KUOW Photo/Megan Farmer

The state of Washington has reached 8 million people, and it's growing twice as fast as the national average.

Each November, the Office of Financial Management shares the most up-to-date forecast for the state's population. The latest report shows Washington grew about 14.6%, which is about twice the national average. Most of that growth has been in the Puget Sound region.

What's more, the population is getting older.

That trend is expected to continue, according to state demographer Mike Mohrman. He said, based on the current growth forecast, "by 2050 our 85-and-over population will quadruple."

The forecast also projects the 65-and-over population to increase in the coming years, as the baby boomer generation ages.

As the population gets older, the type of services that the government has provided in the past may not be what is in demand in the future, Mohrman said.
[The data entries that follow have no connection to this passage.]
Relaxed crystal structures

Y5Bi4Te (I4/m), relaxed in r2SCAN+rVV10:
{"group": "I4/m", "cell": {"a": 9.906, "c": 6.261}, "sites": [["Y", "2a", 0, 0, 0], ["Y", "8h", 0.1971, 0.399, 0], ["Bi", "8h", 0.1007, 0.7012, 0], ["Te", "2b", 0, 0, 0.5]]}

La4ThBi5 (I4/m), relaxed in r2SCAN+rVV10:
{"group": "I4/m", "cell": {"a": 10.412, "c": 6.58}, "sites": [["La", "8h", 0.1988, 0.4015, 0], ["Th", "2a", 0, 0, 0], ["Bi", "2b", 0, 0, 0.5], ["Bi", "8h", 0.099, 0.7046, 0]]}

LaBi (Fm-3m), relaxed in r2SCAN+rVV10:
{"group": "Fm-3m", "cell": {"a": 6.626}, "sites": [["La", "4a", 0, 0, 0], ["Bi", "4b", 0.5, 0.5, 0.5]]}

Sc5Sb4Te (I4/m), relaxed in r2SCAN+rVV10:
{"group": "I4/m", "cell": {"a": 9.265, "c": 5.855}, "sites": [["Sc", "2a", 0, 0, 0], ["Sc", "8h", 0.194, 0.3986, 0], ["Sb", "8h", 0.1018, 0.7015, 0], ["Te", "2b", 0, 0, 0.5]]}

LaBi (Fm-3m), relaxed in PBEsol:
{"group": "Fm-3m", "cell": {"a": 6.557}, "sites": [["La", "4a", 0, 0, 0], ["Bi", "4b", 0.5, 0.5, 0.5]]}

Sc5Bi4Te (I4/m), relaxed in PBEsol:
{"group": "I4/m", "cell": {"a": 9.349, "c": 5.912}, "sites": [["Sc", "2a", 0, 0, 0], ["Sc", "8h", 0.2003, 0.3993, 0], ["Bi", "8h", 0.0994, 0.7001, 0], ["Te", "2b", 0, 0, 0.5]]}

LaAs (Fm-3m), relaxed in r2SCAN+rVV10:
{"group": "Fm-3m", "cell": {"a": 6.176}, "sites": [["La", "4a", 0, 0, 0], ["As", "4b", 0.5, 0.5, 0.5]]}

RELATED: Aging Boomers can't find caregivers in rural WA. Who can fill the gap?

In terms of the increased population in general, Mohrman said it was difficult to pinpoint exactly where new Washingtonians were coming from.

"[There's] no registry of people coming in through the border, but we get indicated data through a variety of sources, none of which are perfect," he said.

School enrollment, driver's licenses, and even voter registrations can hint at trends when it comes to new arrivals, "but it's a little bit more difficult to disentangle some of the administrative records," Mohrman said.

But there are some likely suspects, mostly people moving to Washington from neighboring states. Mohrman said data from state drivers licenses shows Washington attracts new residents from California, Oregon, Idaho, Arizona, and Texas.

Mohrman also said that, barring any unprecedented events, the growth we are seeing should slow down.

"Forecasts and projections get adjusted, and change over time," he said.

Washington is not expected to hit the 9 million mark until 2038.